Now we want to find the horizontal placement of the vertical lines we’ll draw - we do that by just counting off from the leftmost to the rightmost point, by whatever width was set in the function (let’s say 9, for this example, though that would be extremely wide). I’ve marked these on the graph as blue plus symbols:
So to draw our vertical lines, we know that all we need to do is draw lines straight through the plus symbols. The problem is that we have no idea where they should start and stop; if we drew lines right now, they would extend past the borders of our shape on to infinity, and even if we bounded them at the highest and lowest latitude of our shape, they would still go too far in several places:
That…doesn’t look too good. What we want is to find the top and bottom latitudes of the shape border where the particular line is being drawn. So this is what we do instead:
1) We first renumber the points so that they start at the leftmost point - later on, this makes things much easier, since we don’t have to worry about the ordering suddenly starting over before we get to the end of the shape.

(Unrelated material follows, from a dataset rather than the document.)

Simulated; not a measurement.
{"property": "migration barrier of a dopant or an impurity", "host": "CdTe", "host_structure": "zinc-blende", "guest": "Ru", "defect": "interstitial Ru", "charge": 0, "unpaired_electrons": 2, "choice_of_charge": "A rough first look in r²SCAN tried the charges +4, +3, +2, +1 and 0. This one was taken as the lowest of those over part of the gap. It needn't be the stable one at a given Fermi level.", "definition": "The highest point of the lowest path that was found on which the guest can travel without end in at least one direction, counted from the defect's lowest form (a form is a relaxed local minimum), at a fixed charge and spin. As for diffusion in equilibrium, the path needn't pass through that form, though a guest that starts there has to get out of it first. The guest may take a host atom's site while that atom stays beside it (within 3.3 Å for the lowest form, unless the path has a lower one, and about 4.7 Å on the way, or 0.3 Å more in the larger cell). It leaves out the energy to form the defect, and any trapping at others.", "method": "Plane-wave PAW DFT in our DFT code, on the host's r²SCAN lattice, with the supercell fixed and all atoms free. Forms were relaxed from many starts and joined by climbing-image elastic bands, in r²SCAN at 420 eV, in 64 sites with 2×2×2 k-points. The search then went on from its low forms and hops in 128 sites with one mean-value k-point. In all it took 126 relaxations and 64 bands in r²SCAN. r²SCAN's barrier is from single points on the deciding structures, at 520 eV with 2×2×2 k-points. HSE06's adds to each of those the change from r²SCAN to HSE06 in the 64-site cell, where both relaxed the forms and the bands. HSE06 had no search of its own. The number of unpaired electrons was held, and a path on which it changes could be lower. There is no zero-point, thermal, spin–orbit or added dispersion term.", "known_errors": "Against measured barriers of interstitials, r²SCAN missed 13 in covalent semiconductors, mostly silicon, by 0.11 eV on average (at worst 0.75 too low); 5 of H, Li and He in TiO₂, SnO₂ and In₂O₃ by 0.42 eV on average (at worst 1.15 too low); and 10 loosely measured ones, most in nitrides, by 0.43 eV on average (at worst 1.15 too low). HSE06 did about as well. None was of a halogen or in HfO₂, ZrO₂ or Al₂O₃, and a measured barrier can include trapping or be along a harder direction. The search can miss a lower form or path. A second one, with other random starts and twice the effort, moved 3 of 97 barriers by over 0.1 eV. VASP, on the same structures, came within 0.02 eV of 18 r²SCAN barriers of closed-shell defects in hosts with a gap, on average, and 0.11 at worst.", "doubts": ["Some of these results are doubtful; see the notes after them."], "migration_barrier_eV": {"r2SCAN": 0.33, "HSE06": null}, "r2SCAN_barrier_is_for_travel": "in all three dimensions", "why_null": {"HSE06": "Its elastic band in the smaller cell didn't converge to a saddle."}, "directions": {"about": "These are r²SCAN's as relaxed, and those by extent count from form A. Directions and planes are in the conventional cell, and stand for their equivalents, which together may span more dimensions than one path does. All but the lowest had a lighter search, and so are upper bounds.", "r2SCAN_barriers_by_extent_of_travel_eV": {"in all three dimensions": 0.34}, "if_it_never_rests_on_a_host_site": {"r2SCAN_barrier_eV": 0.26, "from_a_form_whose_r2SCAN_energy_is_eV": 0.08, "which_is": "Ru between the sites. Nearest to the guest are 1 Cd at 2.62 Å, 3 Te at 2.81 to 2.83 Å and 3 Cd at 3.11 Å."}}, "path": {"about": "Structures and energies here are r²SCAN's as relaxed, before the final single points, and energies count from form A. A letter stands for all of a form's copies by symmetry, and a hop may be taken either way. Up to five of the lowest forms are listed, with those on the path. Other atoms than those named may lie well off their sites.", "forms": {"A": {"r2SCAN_energy_eV": 0.0, "is": "Ru on a site of Cd, with a displaced Cd atom 2.6 Å from it. Nearest to the guest are 1 Cd at 2.63 Å and 4 Te at 2.70 to 2.74 Å."}, "B": {"r2SCAN_energy_eV": 0.08, "is": "Ru between the sites. Nearest to the guest are 1 Cd at 2.62 Å, 3 Te at 2.81 to 2.83 Å and 3 Cd at 3.11 Å."}, "C": {"r2SCAN_energy_eV": 0.11, "is": "Ru between the sites. Nearest to the guest are 1 Te at 2.59 Å, 3 Cd at 2.75 to 2.93 Å and 2 Te at 2.92 to 2.94 Å."}, "D": {"r2SCAN_energy_eV": 0.11, "is": "Ru between the sites. Nearest to the guest are 3 Te at 2.75 to 2.79 Å and 3 Cd at 2.82 to 2.83 Å."}, "E": {"r2SCAN_energy_eV": 0.14, "is": "Ru between the sites. Nearest to the guest are 4 Cd at 2.84 to 2.91 Å and 6 Te at 3.15 to 3.42 Å."}}, "hops": [{"hop": 1, "between": ["B", "D"], "largest_moves": "Ru by 1.9 Å", "r2SCAN_energies_along_it_eV": [0.09, 0.16, 0.34, 0.22, 0.16, 0.15], "is_the_highest": true, "its_moments_or_occupations_change_on_the_way": true}, {"hop": 2, "between": ["C", "D"], "largest_moves": "Ru by 1.1 Å", "r2SCAN_energies_along_it_eV": [0.12, 0.12, 0.15, 0.12, 0.11]}], "a_sequence_of_hops_that_repeats": [1, 2, 2, 1], "at_the_highest_saddle": "Nearest to the guest are 1 Cd at 2.57 Å, 2 Te at 2.63 to 2.64 Å and 2 Cd at 3.10 to 3.11 Å.", "r2SCAN_top_of_the_lowest_path_found_that_passes_through_A_as_relaxed_eV": 0.83}, "other_spins_with_energies_over_this_lowest_form": [{"unpaired_electrons": 0, "is_a_closed_shell": true, "lowest_form_eV": {"r2SCAN_in_the_smaller_cell": 0.55}, "top_of_its_path_eV": {"r2SCAN_in_the_smaller_cell": 1.13}}], "r2SCAN_as_relaxed_by_sites_in_the_supercell_eV": {"64": 0.34, "128": 0.34, "64, for the larger cell's form and saddle": 0.34}, "structures": {"about": "The cells are the host's r²SCAN ones. The atoms are those within 4.5 Å of the guest, in Å from it, as r²SCAN relaxed them. The saddle needn't lie beside the lowest form.", "space_group": "F-43m (216)", "conventional_cell_ang": [[6.557, 0.0, 0.0], [0.0, 6.557, 0.0], [0.0, 0.0, 6.557]], "supercell_ang": [[0.0, 13.115, 13.115], [13.115, 0.0, 13.115], [13.115, 13.115, 0.0]], "lowest_form": ["Ru 0.00 0.00 0.00", "Cd 1.52 1.52 1.52", "Te 1.44 1.43 -1.79", "Te 1.44 -1.79 1.43", "Te -1.77 1.44 1.44", "Te -1.58 -1.58 -1.58"], "highest_saddle": ["Ru 0.00 0.00 0.00", "Cd -1.06 -1.08 -2.08", "Te -2.43 1.01 -0.07", "Te 1.01 -2.44 -0.06", "Cd -0.69 2.63 1.49", "Cd 2.64 -0.69 1.49", "Te 0.94 0.93 3.11", "Te 0.86 0.85 -3.32", "Cd 2.49 2.48 -1.70", "Cd -4.00 -0.69 1.56", "Cd -0.68 -4.01 1.56", "Te 0.95 4.27 -0.13", "Te 4.28 0.94 -0.13"]}, "notes_on_the_results": {"doubts": ["The search reached its limit of time before it had tried every likely hop, so a lower path is likelier than usual."]}, "warnings_in_any_run_including_those_set_aside": {"cutoff_below_recommended": "The cutoff of 420 eV is below the recommended 500 eV.", "changed_orbitals": "An atom's p, d or f electrons moved to other orbitals or atoms between two SCF runs.", "neb_electronic_states": "The barrier may be based on energies from two different electronic states.", "barrier_in_doubt": "The path is highest at an end point, so it has no barrier, to the accuracy of force_tolerance.", "neb_end_point": "The last end point is roughly 0.005 eV above its minimum, with a residual force of 0.0466 eV/Å, so the barrier from this end point is underestimated."}, "run_times": ["a first look at one charge, with several r²SCAN relaxations side by side, in our DFT code (65 atoms): 3,297 s on 16 vCPUs (AMD EPYC).", "a stretch of the search, which is many r²SCAN relaxations and elastic bands, in our DFT code, 7 runs (65 to 129 atoms): 2,733 to 8,893 s each on 32 vCPUs (AMD EPYC, Intel Xeon).", "r²SCAN single point, in our DFT code, 6 runs (65 atoms): 70 to 625 s each on 16 vCPUs (AMD EPYC, Intel Xeon).", "a stretch of the search, which is many r²SCAN relaxations and elastic bands, in our DFT code, 10 runs (65 atoms): 6,036 to 7,633 s each on 16 vCPUs (Intel Xeon).", "r²SCAN single point, at the higher cutoff and on the finer mesh, in our DFT code, 5 runs (129 atoms): 469 to 620 s each on 16 vCPUs (AMD EPYC).", "r²SCAN single point, at the higher cutoff and on the finer mesh, in our DFT code, 5 runs (129 atoms): 506 to 719 s each on 32 vCPUs (AMD EPYC).", "relaxations in r²SCAN and then in HSE06, in our DFT code, 3 runs (65 atoms): 1,071 to 1,409 s each on 32 vCPUs (AMD EPYC, Intel Xeon).", "elastic bands in r²SCAN and then in HSE06, with their ends' relaxations, in our DFT code, 2 runs (65 atoms): 3,101 to 4,029 s each on 32 vCPUs (AMD EPYC).", "HSE06 single point, in our DFT code (65 atoms): 2,003 s on 16 vCPUs (AMD EPYC)."]}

2) We then start at the first plus sign, and look for the point first in the order that has a longitude greater than the longitude of our plus sign (i.e. that’s to the right of it and on the top of the shape). In this case, the first plus sign has a longitude of 49, and point number 2 (circled in green below) is the closest to it on the right side. Note that even if there was a 7th point at (50,40) – marked in dark red below on the bottom edge of the shape – we’d still correctly pick point number 2, because it has an earlier order number (you can see why renumbering makes things easier).
3) We then pick the point immediately before number 2 in the order (number 1, in this case), and find the slope of the line that connects them (in this case, the slope = (y2-y1)/(x2-x1) = (60-40)/(60-40) = 1.) From there, we can easily find the point where a vertical line drawn through the plus symbol should end: y1 + (x1-xplus)*slope = 40 + (49-40)(1) = 49.
We go ahead and do that for each of our plus symbols:
And then to find the bottom points, we just do the same thing in reverse; reordering the points to start from our right most point (in this case 5), and working our way left instead of right. We end up with nice vertical stripes.
lines <- draw.crosshatch(Isaacland, width = 9, pattern="vertical")
ggplot(Isaacland, aes(map_id = region)) +
geom_map(color="black", fill = "white", map = Isaacland) +
expand_limits(x = Isaacland$long, y = Isaacland$lat) +
coord_map() +
geom_point(x=Isaacland$long, y = Isaacland$lat, color="blue") +
xlab("Longitude") + ylab("Latitude") +
geom_segment(data=lines, aes(x= x, y = y , xend = xend, yend = yend),
inherit.aes = F)
We do something similar for horizontal stripes (starting with the top and bottom points, instead, of the left and right ones), and do both for crosshatching. Actually, if you try this out yourself with horizontal stripes (or use your imagination), you’ll actually see where the code breaks down a bit; 5,000 points for anyone who manages to figure out how to get around this problem.